It’s not every day that I find myself aligning with the views of Stephen ‘The Kouk’ Koukoulas.
He is a bit of a legend in the Australian economics scene, having worked for the Commonwealth Bank, TD Securities, and Citibank, among other big-name institutions.
He also worked as an economic advisor to former Prime Minister Julia Gillard.
Late last year, he took part in ‘The Great Housing Debate’ with Coolabah Capital’s Chris Joye.
During the debate, The Kouk forecast that Australian dwelling values would only decline 7% peak-to-trough on the back of a lift in Australia’s official cash rate to 3%:
‘Peak to trough is minus 7%…That assumes 300 basis points of rate hikes from the RBA…So a 7% decline…My 7% fall is basically linked to Sydney and Melbourne doing a little worse than the average…So minus 7%. It will probably occur in the middle parts of 2023 to the latter part of 2023.’
Joye, on the other hand, laid out one of the most extreme bear cases for the property market that was published in 2022…

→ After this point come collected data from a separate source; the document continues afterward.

# Simulated properties of Sr6Eu3Mn2CoCl24, polymorph S943 (part 2 of 2)

The nominal charges in Sr6Eu3Mn2CoCl24 are Sr +2, Eu +2, Mn +2, Co +2 and Cl -1. A structure search gave the polymorphs and their orderings their names. “The learned potential” is the interatomic potential of that search. PET-MAD and PET-OMat are open learned potentials, and are named wherever they're used. Our DFT code, like VASP, is a plane-wave DFT code. These logs supplement a report on the compound, whose other calculations supply the inputs that aren't derived here.

F4-537, an ordering of polymorph S943, as calculated in r²SCAN+rVV10 with no U, in fractional coordinates:
P1; a 4.505, b 8.623, c 22.909, α 91.7, β 90.2, γ 90.1
Sr 0.384 0.219 0.156
Sr 0.381 0.480 0.338
Sr 0.864 0.723 0.831
Sr 0.362 0.225 0.832
Sr 0.866 0.714 0.173
Sr 0.864 0.016 0.335
Eu 0.365 0.201 0.497
Eu 0.866 0.716 0.509
Eu 0.362 0.925 0.669
Mn 0.853 0.443 0.997
Mn 0.366 0.917 0.997
Co 0.864 0.429 0.665
Cl 0.861 0.744 0.636
Cl 0.362 0.487 0.572
Cl 0.365 0.499 0.908
Cl 0.863 0.991 0.760
Cl 0.367 0.945 0.221
Cl 0.368 0.667 0.068
Cl 0.862 0.181 0.587
Cl 0.867 0.403 0.441
Cl 0.864 0.004 0.449
Cl 0.865 0.770 0.963
Cl 0.867 0.977 0.104
Cl 0.864 0.186 0.919
Cl 0.865 0.253 0.264
Cl 0.363 0.231 0.699
Cl 0.362 0.670 0.741
Cl 0.366 0.164 0.363
Cl 0.872 0.722 0.306
Cl 0.361 0.897 0.552
Cl 0.370 0.529 0.217
Cl 0.364 0.914 0.871
Cl 0.869 0.394 0.119
Cl 0.368 0.210 0.033
Cl 0.864 0.405 0.791
Cl 0.376 0.704 0.422
Sr has 5 to 9 Cl at 2.60–3.41 Å (uncounted ones from 3.28); Eu has 7 or 9 Cl at 2.70–3.37 Å; Mn has 5 or 8 Cl at 2.64–3.31 Å (uncounted ones from 3.36); Co has 7 Cl at 2.74–3.14 Å.
By those neighbours, the Sr polyhedra share corners, edges and faces with one another and form sheets; the Eu polyhedra share corners, edges and faces with one another and form sheets; the Mn polyhedra share corners and edges with one another and form sheets; the Co polyhedra share edges with one another and form chains. All the bonds between cations and anions together form a three-dimensional network.

A calculation below may use another cell or other axes, or relax the structure again.

## Native point defects in polymorph S943 of Sr₆Eu₃Mn₂CoCl₂₄

### The set-up

The host is state F4-537, which belongs to polymorph S943. Its space group is P1, with 36 atoms in its smallest cell. Only one of the polymorph's orderings was used, and it stands for orderings with under 1% of the weight at 300 K.

Each defect is put in a supercell of 108 atoms, whose edges are 9.73, 12.46 and 22.91 Å and whose angles are 91.3°, 88.6° and 106.1°. A defect lies 9.73 Å from its nearest image. The supercell's vectors are the rows (1, −1, 0), (2, 1, 0) and (0, 0, 1) in the small cell's. The cell is held at the perfect crystal's size and shape, as suits a dilute defect, and all the atoms move, with no symmetry imposed.

The energies are from VASP in r²SCAN+rVV10, with plane waves to 420 eV and lighter PAW datasets than the crystal's own relaxation had, as is usual for supercells. The supercell has one k-point, (0.230, −0.272, 0.500), chosen so that the waves of the shortest lattice vectors are small there, which is meant to average a defect level's dispersion. A second point, (0.147, 0.478, 0.500), is used to measure the error of that choice. VASP's output for the small cell, with these settings, ended as follows.

```
       N       E                     dE             d eps       ncg     rms          rms(c)
...
DAV:  40    -0.472016047352E+03   -0.81121E-04   -0.53100E-05  6250   0.621E-02    0.189E-02
DAV:  41    -0.472016164190E+03   -0.11684E-03   -0.10569E-04  7370   0.824E-02    0.165E-02
DAV:  42    -0.472016280880E+03   -0.11669E-03   -0.13936E-04  7400   0.979E-02    0.157E-02
DAV:  43    -0.472016409874E+03   -0.12899E-03   -0.29200E-04  8480   0.140E-01    0.167E-02
DAV:  44    -0.472016489861E+03   -0.79987E-04   -0.22176E-04  7670   0.900E-02    0.129E-02
DAV:  45    -0.472016532399E+03   -0.42538E-04   -0.82255E-05  6700   0.786E-02    0.113E-02
DAV:  46    -0.472016556820E+03   -0.24421E-04   -0.82170E-05  6970   0.530E-02    0.818E-03
DAV:  47    -0.472016565602E+03   -0.87812E-05   -0.11386E-05  4870   0.356E-02
   1 F= -.47201657E+03 E0= -.47201657E+03  d E =-.607945E-69  mag=    18.0000

  free  energy   TOTEN  =      -472.01656560 eV
  energy  without entropy=     -472.01656560  energy(sigma->0) =     -472.01656560
```

The perfect supercell's runs took 146 min of wall time on 16 CPU cores. VASP's last iterations for it, and its energy in eV, were these.

```
       N       E                     dE             d eps       ncg     rms          rms(c)
...
DAV:  17    -0.141608207185E+04    0.41595E-04   -0.18536E-02  3088   0.265E-01    0.410E-01
DAV:  18    -0.141608113972E+04    0.93213E-03   -0.16796E-03  1984   0.224E-01    0.261E-01
DAV:  19    -0.141608061519E+04    0.52453E-03   -0.21619E-03  2056   0.208E-01    0.193E-01
DAV:  20    -0.141608026836E+04    0.34683E-03   -0.21035E-03  2120   0.221E-01    0.198E-01
DAV:  21    -0.141608071486E+04   -0.44650E-03   -0.45808E-03  2456   0.198E-01    0.212E-01
DAV:  22    -0.141608073020E+04   -0.15336E-04   -0.21499E-04  1200   0.122E-01
   1 F= -.14160807E+04 E0= -.14160807E+04  d E =-.150808E-36  mag=    54.0000

  free  energy   TOTEN  =     -1416.08073020 eV
  energy  without entropy=    -1416.08073020  energy(sigma->0) =    -1416.08073020
```

With the second sampling of k, which measures the error of the first, it gave this.

```
   1 F= -.14160106E+04 E0= -.14160106E+04  d E =-.410803E-14  mag=    53.9998
```

Its levels round the gap, in eV, were these.

```
 spin component 1
 k-point     1 :       0.2300   -0.2720    0.5000
  band No.  band energies     occupation
    493       3.4510      1.00000
    494       3.4517      1.00000
    495       3.4627      1.00000
    496       3.4692      1.00000
    497       3.4724      1.00000
    498       3.4977      1.00000
    499       4.0162      0.00000
    500       4.0205      0.00000
    501       4.0764      0.00000
    502       4.0834      0.00000
    503       4.0925      0.00000
    504       4.2611      0.00000
 spin component 2
 k-point     1 :       0.2300   -0.2720    0.5000
  band No.  band energies     occupation
    439       0.5939      1.00000
    440       0.6015      1.00000
    441       0.6188      1.00000
    442       0.7398      1.00000
    443       0.9693      1.00000
    444       1.0062      1.00000
    445       5.5168      0.00000
    446       5.7791      0.00000
    447       5.8998      0.00000
    448       5.9362      0.00000
    449       5.9500      0.00000
    450       5.9689      0.00000
```

It printed this electrostatic potential at each atom, as an electron's energy in eV. Its atoms are Cl 1 to 72, Mn 73 to 78, Co 79 to 81, Sr 82 to 99 and Eu 100 to 108.

```
       1 -96.2278       2 -95.2225       3 -96.3711       4 -96.4075       5 -95.5685
       6 -95.5386       7 -95.9369       8 -95.5106       9 -95.5347      10 -96.2617
      11 -95.3271      12 -96.0890      13 -95.4274      14 -96.5549      15 -95.6737
      16 -95.7194      17 -95.6903      18 -95.6595      19 -95.5448      20 -96.1700
      21 -95.8457      22 -96.3148      23 -96.2963      24 -95.3463      25 -96.2351
      26 -95.2175      27 -96.3864      28 -96.4047      29 -95.5747      30 -95.5328
      31 -95.9321      32 -95.5032      33 -95.5378      34 -96.2292      35 -95.3231
      36 -96.0679      37 -95.4273      38 -96.5530      39 -95.6632      40 -95.7185
      41 -95.6883      42 -95.6631      43 -95.5405      44 -96.1737      45 -95.8326
      46 -96.3064      47 -96.3032      48 -95.3502      49 -96.2477      50 -95.2207
      51 -96.3634      52 -96.4111      53 -95.5733      54 -95.5270      55 -95.9396
      56 -95.5105      57 -95.5373      58 -96.2302      59 -95.3254      60 -96.0965
      61 -95.4270      62 -96.5439      63 -95.6696      64 -95.7168      65 -95.6913
      66 -95.6613      67 -95.5423      68 -96.1673      69 -95.8323      70 -96.3000
      71 -96.3058      72 -95.3445      73 -77.8353      74 -77.4687      75 -77.8328
      76 -77.4727      77 -77.8294      78 -77.4699      79 -92.2716      80 -92.2744
      81 -92.2820      82 -42.2852      83 -42.2463      84 -42.6485      85 -42.9028
      86 -42.1430      87 -42.2545      88 -42.2837      89 -42.2455      90 -42.6569
      91 -42.8962      92 -42.1455      93 -42.2558      94 -42.2883      95 -42.2466
      96 -42.6531      97 -42.9006      98 -42.1478      99 -42.2555     100 -43.3361
     101 -43.2708     102 -44.0308     103 -43.3329     104 -43.2710     105 -44.0283
     106 -43.3348     107 -43.2712     108 -44.0331
```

‘We believe that after the first 100 basis points of RBA rate hikes…we forecast that house prices nationally would fall 15% to 25%. And I guess in contrast to Kouky, in our analysis and all of our research, by far the dominant influence on house prices is mortgage rates and purchasing power.’
Shortly following the debate, the property bears on Twitter hailed Joye as the winner.
Source: Twitter
Kouk’s response may have been a little extreme, but I would have sided with his bet at the time.
This is where things sit currently (to the end of February 2023):
Source: CoreLogic
The official cash rate is now 3.6%. Nationally, values are down 7.9% — with the most extreme falls felt in Sydney, where the median has fallen just more than 13.4%.